Exercise requirements -
According to the forum thread on IT incidents below, who wrote the book "Understanding Systems Failures"?

Extract -
Personally I'm very much in favour of the definition of incidents including events that might cause an outage or other disruption to warranty or utility, but if you go down that route it requires a greater degree of judgment. Again my personal view is better safe than sorry - better to flag it as a possible incident and then downgrade it than be caught out.

I'm aware that some of the glib comments I've made hide an immense amount of complexity, especially in two areas: Assessing the impact, priority and urgency, and combining event management into a work queue that also has to accommodate incidents, requests and changes. I've also probably forgotten to mention a lot of common sense things, like projecting the colour coded events onto a massive command screen so that everyone can see them, and not letting past events fall out of view if they are still relevant.

At the risk of being accused of academic philosophizing by Rob I would recommend a number of books:

Understanding Systems Failures by Bignell & Fortune
Simple Heuristics that make us Smart by Gigerenzer & Todd
Checklist Manifesto

James Finister
www.tcs.com
http://coreitsm.blogspot.com/

Submitted by Springs Marty (not verified) on Thu, 2011-06-02 21:04.

When is it resolved? And much more!

The more I think about this, the thornier it gets.

Suppose an alert arrives which says that the syslog rotate exited with a non-zero status on a server. Assume that there is no useful knowledge about the server available (this is the real world, after all).

Is this an incident? If so, what is the priority? How urgent is it? How many users are affected? Which CI failed?

Whatever the analyst does, at what point is the incident resolved? Put another way, when has the analyst "restored service"?

Dare the analyst attempt to "restore service" (whatever that means) without attempting some sort of root cause analysis?

In the end, was there any impact? Would there have been impact if the issue wasn't fixed? Was a service in jeopardy? Does it even matter if there was or wasn't impact? Should the analyst try to determine current and potential future impact before fixing the issue?

Submitted by JamesFinister on Thu, 2011-06-02 21:29.

The ITIL mantra of "It all depends"

The answers to these questions will vary from shop to shop.

Clearly the more you know about your systems and services, even in advance or in real time, the easier some decisions are to make. And to answer some of these questions you have to do what ITSM best practice has long advocated - you have to look outside of your silo, and place reliance on others. That's not a criticism, it doesn't matter how good you are at doing your part of the job if another part of the chain is broken. According to the textbook a lot of the decisions you've mentioned aren't yours to make, your responsibility is to bring things to the attention of the right people to make those decisions, such as the service desk manager the problem manager....but then I get the impression you are having to do your optimization in a real world situation where those people might not exist, or if they do are not skilled up to make those kinds of decisions.

Data extract -

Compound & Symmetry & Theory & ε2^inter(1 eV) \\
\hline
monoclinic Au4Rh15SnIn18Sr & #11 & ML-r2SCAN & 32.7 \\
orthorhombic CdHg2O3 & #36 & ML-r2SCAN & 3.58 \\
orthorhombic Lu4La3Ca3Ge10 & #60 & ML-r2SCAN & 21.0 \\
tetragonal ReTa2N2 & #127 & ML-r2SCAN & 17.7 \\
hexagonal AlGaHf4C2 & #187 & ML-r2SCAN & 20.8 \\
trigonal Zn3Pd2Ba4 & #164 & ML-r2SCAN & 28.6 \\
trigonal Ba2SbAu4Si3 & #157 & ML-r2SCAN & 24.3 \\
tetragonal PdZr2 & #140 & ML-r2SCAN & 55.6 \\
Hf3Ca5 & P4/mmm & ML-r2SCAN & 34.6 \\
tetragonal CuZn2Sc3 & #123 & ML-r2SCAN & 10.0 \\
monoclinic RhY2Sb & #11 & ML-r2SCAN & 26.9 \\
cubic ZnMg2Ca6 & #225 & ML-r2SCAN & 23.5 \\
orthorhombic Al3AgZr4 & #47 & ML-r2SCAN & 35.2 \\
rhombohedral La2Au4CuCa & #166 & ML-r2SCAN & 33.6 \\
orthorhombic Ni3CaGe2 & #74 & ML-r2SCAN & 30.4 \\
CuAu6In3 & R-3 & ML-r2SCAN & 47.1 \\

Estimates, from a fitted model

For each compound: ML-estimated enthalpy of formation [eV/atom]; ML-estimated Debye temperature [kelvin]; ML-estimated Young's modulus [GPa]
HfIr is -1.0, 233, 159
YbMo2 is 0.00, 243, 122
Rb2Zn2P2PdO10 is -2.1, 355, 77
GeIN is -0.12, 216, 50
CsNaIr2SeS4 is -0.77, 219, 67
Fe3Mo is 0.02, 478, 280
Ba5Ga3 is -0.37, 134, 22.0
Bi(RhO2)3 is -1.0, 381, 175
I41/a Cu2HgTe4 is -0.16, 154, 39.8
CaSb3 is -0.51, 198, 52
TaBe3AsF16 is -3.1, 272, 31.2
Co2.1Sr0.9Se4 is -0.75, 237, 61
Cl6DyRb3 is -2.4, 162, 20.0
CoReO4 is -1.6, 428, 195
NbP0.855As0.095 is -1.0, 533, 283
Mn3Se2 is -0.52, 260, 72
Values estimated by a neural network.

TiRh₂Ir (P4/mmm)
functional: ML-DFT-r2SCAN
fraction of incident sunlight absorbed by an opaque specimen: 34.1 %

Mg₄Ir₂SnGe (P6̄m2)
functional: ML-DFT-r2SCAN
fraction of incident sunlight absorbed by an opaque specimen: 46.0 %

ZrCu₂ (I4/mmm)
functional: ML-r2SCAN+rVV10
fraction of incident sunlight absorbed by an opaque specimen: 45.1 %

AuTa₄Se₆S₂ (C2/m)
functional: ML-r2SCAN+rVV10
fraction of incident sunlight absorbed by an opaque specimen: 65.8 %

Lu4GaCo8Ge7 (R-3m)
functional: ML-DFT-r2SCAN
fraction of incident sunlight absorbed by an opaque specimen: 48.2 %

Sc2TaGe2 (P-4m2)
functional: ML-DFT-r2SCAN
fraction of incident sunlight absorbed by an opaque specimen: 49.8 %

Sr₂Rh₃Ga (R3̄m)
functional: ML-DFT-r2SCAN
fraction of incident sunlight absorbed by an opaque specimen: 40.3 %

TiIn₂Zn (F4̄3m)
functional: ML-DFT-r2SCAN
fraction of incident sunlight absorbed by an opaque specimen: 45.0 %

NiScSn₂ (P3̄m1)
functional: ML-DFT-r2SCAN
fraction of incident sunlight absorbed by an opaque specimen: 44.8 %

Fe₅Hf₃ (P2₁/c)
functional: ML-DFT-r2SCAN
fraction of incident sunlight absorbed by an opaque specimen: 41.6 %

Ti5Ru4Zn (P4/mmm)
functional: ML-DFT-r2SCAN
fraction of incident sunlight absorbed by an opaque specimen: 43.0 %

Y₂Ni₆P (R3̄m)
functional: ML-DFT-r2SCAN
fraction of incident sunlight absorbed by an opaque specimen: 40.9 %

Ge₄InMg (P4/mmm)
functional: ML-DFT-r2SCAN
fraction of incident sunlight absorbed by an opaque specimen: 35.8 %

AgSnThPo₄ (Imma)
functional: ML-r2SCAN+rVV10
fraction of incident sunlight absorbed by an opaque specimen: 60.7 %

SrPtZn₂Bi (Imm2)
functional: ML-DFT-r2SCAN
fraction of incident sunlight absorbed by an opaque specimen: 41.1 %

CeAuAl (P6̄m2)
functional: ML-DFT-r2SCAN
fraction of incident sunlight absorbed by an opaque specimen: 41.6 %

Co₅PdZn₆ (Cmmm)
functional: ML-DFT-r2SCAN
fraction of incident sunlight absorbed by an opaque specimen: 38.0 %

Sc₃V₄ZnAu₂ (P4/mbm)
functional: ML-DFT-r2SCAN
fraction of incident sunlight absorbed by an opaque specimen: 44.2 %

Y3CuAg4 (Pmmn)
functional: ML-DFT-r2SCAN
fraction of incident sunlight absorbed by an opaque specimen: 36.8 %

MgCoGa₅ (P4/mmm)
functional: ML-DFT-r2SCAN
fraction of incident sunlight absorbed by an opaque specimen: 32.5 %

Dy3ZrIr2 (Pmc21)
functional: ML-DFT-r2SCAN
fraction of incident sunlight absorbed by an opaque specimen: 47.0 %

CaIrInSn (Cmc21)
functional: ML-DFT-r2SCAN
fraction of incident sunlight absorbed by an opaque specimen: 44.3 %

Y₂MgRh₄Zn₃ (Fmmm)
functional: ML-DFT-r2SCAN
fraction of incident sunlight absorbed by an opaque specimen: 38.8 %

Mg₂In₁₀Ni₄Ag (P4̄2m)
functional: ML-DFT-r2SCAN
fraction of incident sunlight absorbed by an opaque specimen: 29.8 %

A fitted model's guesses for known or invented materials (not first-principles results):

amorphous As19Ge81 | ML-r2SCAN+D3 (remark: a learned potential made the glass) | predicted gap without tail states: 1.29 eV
---
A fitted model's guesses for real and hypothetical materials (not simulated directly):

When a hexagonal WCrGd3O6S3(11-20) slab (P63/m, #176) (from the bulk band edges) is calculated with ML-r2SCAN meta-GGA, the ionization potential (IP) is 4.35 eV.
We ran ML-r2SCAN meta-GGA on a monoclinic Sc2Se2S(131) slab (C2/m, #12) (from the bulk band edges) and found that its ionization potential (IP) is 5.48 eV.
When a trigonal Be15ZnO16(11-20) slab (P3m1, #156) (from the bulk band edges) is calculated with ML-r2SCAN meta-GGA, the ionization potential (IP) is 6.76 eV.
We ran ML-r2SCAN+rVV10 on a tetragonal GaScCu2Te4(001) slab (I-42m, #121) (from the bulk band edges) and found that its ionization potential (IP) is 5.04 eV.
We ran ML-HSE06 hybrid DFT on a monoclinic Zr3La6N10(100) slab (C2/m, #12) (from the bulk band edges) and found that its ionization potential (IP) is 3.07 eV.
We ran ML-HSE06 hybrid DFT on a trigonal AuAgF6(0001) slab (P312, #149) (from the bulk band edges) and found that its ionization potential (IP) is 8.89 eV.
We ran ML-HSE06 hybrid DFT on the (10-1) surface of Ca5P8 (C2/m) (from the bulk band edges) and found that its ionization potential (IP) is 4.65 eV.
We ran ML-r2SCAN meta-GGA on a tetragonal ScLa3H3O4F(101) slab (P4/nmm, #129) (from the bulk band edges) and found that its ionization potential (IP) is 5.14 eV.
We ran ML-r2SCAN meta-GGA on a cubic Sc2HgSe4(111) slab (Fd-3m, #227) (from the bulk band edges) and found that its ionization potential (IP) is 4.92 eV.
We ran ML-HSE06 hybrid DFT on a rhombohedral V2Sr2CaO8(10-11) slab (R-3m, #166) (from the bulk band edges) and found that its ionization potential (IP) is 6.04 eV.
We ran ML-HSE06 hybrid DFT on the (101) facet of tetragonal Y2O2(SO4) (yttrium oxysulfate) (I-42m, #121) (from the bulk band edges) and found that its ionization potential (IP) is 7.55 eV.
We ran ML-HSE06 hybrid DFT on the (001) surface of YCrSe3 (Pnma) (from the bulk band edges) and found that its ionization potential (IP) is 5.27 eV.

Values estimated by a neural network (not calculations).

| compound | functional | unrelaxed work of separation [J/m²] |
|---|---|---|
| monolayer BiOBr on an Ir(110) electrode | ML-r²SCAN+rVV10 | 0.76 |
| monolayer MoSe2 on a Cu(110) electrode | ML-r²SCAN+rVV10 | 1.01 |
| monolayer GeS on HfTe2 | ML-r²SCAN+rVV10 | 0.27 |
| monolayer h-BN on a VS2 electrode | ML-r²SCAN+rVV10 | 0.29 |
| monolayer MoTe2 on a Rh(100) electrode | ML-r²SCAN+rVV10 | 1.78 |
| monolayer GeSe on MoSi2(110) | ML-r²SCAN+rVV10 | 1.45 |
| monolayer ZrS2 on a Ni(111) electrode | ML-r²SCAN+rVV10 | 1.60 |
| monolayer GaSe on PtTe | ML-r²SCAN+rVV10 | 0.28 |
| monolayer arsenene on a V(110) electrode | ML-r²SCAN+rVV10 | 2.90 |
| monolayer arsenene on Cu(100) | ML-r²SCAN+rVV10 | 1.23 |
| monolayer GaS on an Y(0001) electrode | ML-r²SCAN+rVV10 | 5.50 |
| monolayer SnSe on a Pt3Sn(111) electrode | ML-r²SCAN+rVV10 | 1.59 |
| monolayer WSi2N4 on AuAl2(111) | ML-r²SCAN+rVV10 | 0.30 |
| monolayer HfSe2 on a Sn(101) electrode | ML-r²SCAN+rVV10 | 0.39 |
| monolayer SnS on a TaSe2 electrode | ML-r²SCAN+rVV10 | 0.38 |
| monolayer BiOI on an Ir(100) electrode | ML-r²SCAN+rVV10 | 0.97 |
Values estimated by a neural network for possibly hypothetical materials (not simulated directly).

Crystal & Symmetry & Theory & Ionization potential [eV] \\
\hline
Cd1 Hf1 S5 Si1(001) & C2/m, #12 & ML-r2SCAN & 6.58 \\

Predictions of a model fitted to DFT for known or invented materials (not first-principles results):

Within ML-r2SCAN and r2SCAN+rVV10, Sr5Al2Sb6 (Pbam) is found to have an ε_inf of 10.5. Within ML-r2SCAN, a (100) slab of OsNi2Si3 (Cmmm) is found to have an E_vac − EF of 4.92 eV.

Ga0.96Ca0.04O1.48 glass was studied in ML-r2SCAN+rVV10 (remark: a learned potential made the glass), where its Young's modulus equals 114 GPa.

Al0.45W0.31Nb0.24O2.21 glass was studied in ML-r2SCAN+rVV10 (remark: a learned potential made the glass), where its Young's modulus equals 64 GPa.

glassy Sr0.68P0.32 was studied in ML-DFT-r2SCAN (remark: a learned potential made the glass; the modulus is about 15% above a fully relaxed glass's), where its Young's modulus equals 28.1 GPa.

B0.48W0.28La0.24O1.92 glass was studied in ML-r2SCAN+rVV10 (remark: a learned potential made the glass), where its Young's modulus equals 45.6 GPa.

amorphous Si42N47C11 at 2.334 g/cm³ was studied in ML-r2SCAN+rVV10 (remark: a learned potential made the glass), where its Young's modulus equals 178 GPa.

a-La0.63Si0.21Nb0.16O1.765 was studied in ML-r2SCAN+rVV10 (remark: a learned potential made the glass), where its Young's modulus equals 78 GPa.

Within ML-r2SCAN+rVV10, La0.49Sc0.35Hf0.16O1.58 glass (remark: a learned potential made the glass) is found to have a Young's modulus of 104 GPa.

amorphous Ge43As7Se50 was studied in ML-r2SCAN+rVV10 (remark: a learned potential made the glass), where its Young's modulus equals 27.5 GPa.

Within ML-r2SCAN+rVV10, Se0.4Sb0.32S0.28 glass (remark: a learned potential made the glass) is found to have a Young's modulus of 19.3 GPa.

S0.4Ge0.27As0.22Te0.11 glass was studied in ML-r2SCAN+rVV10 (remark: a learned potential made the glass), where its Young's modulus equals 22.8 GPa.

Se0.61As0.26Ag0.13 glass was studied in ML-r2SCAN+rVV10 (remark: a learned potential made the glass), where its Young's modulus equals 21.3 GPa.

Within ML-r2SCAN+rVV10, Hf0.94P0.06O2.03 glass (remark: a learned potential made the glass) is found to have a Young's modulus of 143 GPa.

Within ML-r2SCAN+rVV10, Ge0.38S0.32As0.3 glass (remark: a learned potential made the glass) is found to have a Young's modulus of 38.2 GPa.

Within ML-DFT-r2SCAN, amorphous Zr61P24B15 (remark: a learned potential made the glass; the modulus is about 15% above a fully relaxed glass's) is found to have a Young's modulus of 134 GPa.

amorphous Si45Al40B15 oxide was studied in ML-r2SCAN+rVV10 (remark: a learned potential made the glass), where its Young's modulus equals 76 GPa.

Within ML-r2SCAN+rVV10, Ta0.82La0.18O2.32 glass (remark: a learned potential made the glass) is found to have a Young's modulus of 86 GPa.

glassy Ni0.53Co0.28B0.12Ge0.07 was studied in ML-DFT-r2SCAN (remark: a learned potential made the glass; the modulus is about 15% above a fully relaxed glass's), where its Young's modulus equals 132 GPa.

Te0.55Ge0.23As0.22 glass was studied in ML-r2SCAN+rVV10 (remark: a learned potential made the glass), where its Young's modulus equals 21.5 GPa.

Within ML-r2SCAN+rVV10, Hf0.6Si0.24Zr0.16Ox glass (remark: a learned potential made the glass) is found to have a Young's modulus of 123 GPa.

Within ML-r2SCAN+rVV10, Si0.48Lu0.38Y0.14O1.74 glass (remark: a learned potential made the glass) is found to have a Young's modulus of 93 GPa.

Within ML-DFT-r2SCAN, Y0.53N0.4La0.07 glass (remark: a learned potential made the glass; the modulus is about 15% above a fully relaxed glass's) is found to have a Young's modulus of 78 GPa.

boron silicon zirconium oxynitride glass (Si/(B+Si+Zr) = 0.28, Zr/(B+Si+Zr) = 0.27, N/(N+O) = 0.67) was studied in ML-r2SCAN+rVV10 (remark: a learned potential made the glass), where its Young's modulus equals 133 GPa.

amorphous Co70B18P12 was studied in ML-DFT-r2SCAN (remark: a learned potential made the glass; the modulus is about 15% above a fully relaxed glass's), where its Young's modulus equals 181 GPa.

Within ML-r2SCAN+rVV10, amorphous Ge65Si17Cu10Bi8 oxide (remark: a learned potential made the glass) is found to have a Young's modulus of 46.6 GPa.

Answer for this exercise -
Bignell & Fortune